● **YOUR ASSIGNMENT**
Pull every line containing "under" from the data.

● **EXTRACTED INFORMATION**
-------

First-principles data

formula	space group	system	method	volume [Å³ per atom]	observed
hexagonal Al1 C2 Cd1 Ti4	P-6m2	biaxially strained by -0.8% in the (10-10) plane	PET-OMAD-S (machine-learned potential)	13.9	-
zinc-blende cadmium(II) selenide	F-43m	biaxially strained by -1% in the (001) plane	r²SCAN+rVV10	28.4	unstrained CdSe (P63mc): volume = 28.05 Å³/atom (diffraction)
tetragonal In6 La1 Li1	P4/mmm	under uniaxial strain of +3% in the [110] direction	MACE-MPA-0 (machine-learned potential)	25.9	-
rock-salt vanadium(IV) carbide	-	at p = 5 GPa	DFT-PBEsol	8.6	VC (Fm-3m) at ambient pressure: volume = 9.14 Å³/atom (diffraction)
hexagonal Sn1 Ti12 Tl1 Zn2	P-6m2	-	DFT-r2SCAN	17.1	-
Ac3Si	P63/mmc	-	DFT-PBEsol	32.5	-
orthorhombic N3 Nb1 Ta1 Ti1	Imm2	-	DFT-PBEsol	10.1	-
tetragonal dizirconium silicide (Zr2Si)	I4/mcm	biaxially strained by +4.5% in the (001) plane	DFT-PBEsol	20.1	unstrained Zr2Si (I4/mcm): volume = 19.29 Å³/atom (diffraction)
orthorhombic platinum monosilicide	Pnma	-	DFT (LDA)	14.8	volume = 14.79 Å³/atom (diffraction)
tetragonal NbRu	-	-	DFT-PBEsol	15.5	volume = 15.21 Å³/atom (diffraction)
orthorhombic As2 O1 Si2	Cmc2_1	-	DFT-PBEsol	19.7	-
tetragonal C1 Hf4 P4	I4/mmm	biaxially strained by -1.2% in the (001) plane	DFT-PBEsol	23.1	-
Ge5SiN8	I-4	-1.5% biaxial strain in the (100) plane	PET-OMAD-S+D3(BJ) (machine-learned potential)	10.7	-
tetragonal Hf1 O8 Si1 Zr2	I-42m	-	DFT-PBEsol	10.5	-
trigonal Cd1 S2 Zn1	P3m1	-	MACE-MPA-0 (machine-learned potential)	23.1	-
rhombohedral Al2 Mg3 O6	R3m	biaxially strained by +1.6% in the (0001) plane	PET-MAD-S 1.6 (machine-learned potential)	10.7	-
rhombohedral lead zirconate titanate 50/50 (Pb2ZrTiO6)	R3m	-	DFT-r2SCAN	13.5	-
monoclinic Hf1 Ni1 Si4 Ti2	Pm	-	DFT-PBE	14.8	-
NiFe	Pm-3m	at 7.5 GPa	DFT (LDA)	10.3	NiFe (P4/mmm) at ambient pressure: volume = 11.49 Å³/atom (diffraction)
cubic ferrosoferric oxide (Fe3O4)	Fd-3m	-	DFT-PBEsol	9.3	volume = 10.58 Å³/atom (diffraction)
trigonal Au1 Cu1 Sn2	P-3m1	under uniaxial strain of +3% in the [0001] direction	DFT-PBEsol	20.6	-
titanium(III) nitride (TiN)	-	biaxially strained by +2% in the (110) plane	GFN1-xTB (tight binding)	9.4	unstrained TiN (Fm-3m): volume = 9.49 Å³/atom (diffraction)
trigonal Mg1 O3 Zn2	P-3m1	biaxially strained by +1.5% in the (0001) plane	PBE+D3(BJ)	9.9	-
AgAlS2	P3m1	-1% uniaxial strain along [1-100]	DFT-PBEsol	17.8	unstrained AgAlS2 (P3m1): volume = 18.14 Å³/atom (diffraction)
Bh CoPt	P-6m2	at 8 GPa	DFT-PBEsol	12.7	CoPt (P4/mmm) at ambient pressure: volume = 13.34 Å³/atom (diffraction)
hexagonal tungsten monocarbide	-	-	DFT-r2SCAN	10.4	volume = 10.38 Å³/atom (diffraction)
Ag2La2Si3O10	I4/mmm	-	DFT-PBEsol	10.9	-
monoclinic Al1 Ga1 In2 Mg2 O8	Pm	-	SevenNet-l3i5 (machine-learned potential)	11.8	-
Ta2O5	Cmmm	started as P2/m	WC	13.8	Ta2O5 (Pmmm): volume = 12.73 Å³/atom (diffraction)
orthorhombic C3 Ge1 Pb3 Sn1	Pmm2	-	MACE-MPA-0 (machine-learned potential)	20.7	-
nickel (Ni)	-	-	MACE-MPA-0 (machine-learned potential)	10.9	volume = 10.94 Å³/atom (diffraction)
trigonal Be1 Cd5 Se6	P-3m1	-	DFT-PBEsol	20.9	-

-------

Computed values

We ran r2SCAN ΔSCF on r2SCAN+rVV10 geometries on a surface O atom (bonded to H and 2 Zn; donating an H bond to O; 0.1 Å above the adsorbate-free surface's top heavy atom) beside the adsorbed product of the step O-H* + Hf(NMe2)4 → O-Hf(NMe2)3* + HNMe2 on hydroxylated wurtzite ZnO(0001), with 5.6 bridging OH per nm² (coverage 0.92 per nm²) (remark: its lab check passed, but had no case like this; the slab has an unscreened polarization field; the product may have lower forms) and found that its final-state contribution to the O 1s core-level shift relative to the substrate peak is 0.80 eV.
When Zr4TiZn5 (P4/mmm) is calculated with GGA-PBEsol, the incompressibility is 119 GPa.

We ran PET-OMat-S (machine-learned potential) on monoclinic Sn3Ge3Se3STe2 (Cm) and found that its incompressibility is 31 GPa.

-------

● **ANSWER TO THIS TASK**
tetragonal In6 La1 Li1	P4/mmm	under uniaxial strain of +3% in the [110] direction	MACE-MPA-0 (machine-learned potential)	25.9	-
trigonal Au1 Cu1 Sn2	P-3m1	under uniaxial strain of +3% in the [0001] direction	DFT-PBEsol	20.6	-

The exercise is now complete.